■ **EXERCISE PROMPT**: Using the selected excerpt on flow fields in rock, capillary tubes and sphere packs, please explain in one to three sentences how the cross-connections between channels in a 3D structure come to cause a proportionality between flow velocity and shear rate, and what the other contribution to the flow field is.

It appears that on the basis of the 2D correlation histograms, the flow fields of capillary tubes and sphere packs from Fig. 5 are limiting cases at opposite ends of the spectrum. On the basis of the 2D correlation histograms from Fig. 5 compared with the flow field in sandstone rock from Figs. 8 and  9, it becomes clear that in terms of flow field, capillaries are not a good representation of rock. The flow field of rock seems to lie between that of the capillary tubes case and the sphere pack, or is a combination thereof. In the discussion of the sphere pack results at the end of the previous section, we already rationalized that the flow field of a 3D structure can be decomposed into more channel-like regions with capillary tube-like flow fields and cross-connections between these channels that are stagnant causing a proportionality between flow velocity and shear rate. The flow field in any 3D structure is then a combination of those two contributions but the exact partition depends on properties like the length of pore throats and the aspect ratio of their diameter compared to pore bodies, and the coordination number.

■ **DATA**:
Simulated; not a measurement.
{"formula": "Li2TcF6", "space_group": "P-31m", "property": "electric field gradients and quadrupole couplings", "method": {"name": "r²SCAN", "program": "dft", "known_error": "In our tests on 74 crystals, none a known magnet or with a U, 83 quadrupole couplings lay typically 10% from the measured ones, but small ones can be far off, and in four salts with nearly degenerate d orbitals Fe's Mössbauer splittings were mostly 1.6 to 3 times too large."}, "notes": ["The gradients are for atoms at rest. Vzz is the tensor's principal value of largest size. A coupling is the size of eQVzz/h, for the isotope's tabulated quadrupole moment Q (Stone, IAEA, INDC(NDS)-0833, 2021).", "The gradients are those of the magnetic state, whose order, uneven filling of the orbitals or slight distortion can give a site a gradient or an asymmetry that the structure's symmetry forbids. Where it makes a site's atoms differ, the largest is given. An NQR line leaves out the hyperfine field of that order, which would split it.", "The remaining notes are on the crystal's structure and ground state.", "r²SCAN can choose the wrong magnetic order, or give one to a crystal that really has none."], "caution": "The crystal's structure or ground state is in some doubt; see the notes after the results.", "values": {"sites": {"Li": {"Vzz_1e21_V_per_m2": -0.042, "asymmetry": 0.0, "Vzz_axis": "along c", "isotope": "7Li", "quadrupole_coupling_size_MHz": 0.041, "highest_NQR_line_MHz": 0.021}, "Tc": {"Vzz_1e21_V_per_m2": -0.66, "asymmetry": 0.0, "isotope": "99Tc", "quadrupole_coupling_size_MHz": 2.06, "highest_NQR_line_MHz": 0.344}, "F": {"Vzz_1e21_V_per_m2": 11.7, "asymmetry": 0.22}}}, "structure": {"cell": {"a": 4.907, "c": 4.493}, "sites": [["Li", "2c", "1/3", "2/3", 0], ["Tc", "1b", 0, 0, 0.5], ["F", "6k", 0.3233, 0, 0.2485]], "relaxed_in": "r²SCAN", "starting_structure": "a calculated one, made by putting other elements into a structure from the Materials Project or the Crystallography Open Database and relaxing it with the learned potential PET-OMat"}, "ground_state": {"method": "r²SCAN", "program": "dft", "energy_above_hull_meV_per_atom": 0, "magnetic_order": "antiferromagnetic"}, "notes_on_the_results": {"notes": ["The remaining notes are on the crystal's structure and ground state.", "Without a U, the gap in r²SCAN of a compound with moments on an open d shell can be several times too narrow."]}, "run_times": {"this_property": ["r²SCAN single point with electric field gradients (18 atoms, 324 k-points, spin-polarised): 21 s on 16 vCPUs (Intel Xeon)."]}}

■ **OUTPUT**: The cross-connections between the channels are stagnant, and this causes the proportionality between flow velocity and shear rate. The other contribution comes from the more channel-like regions, which have capillary tube-like flow fields.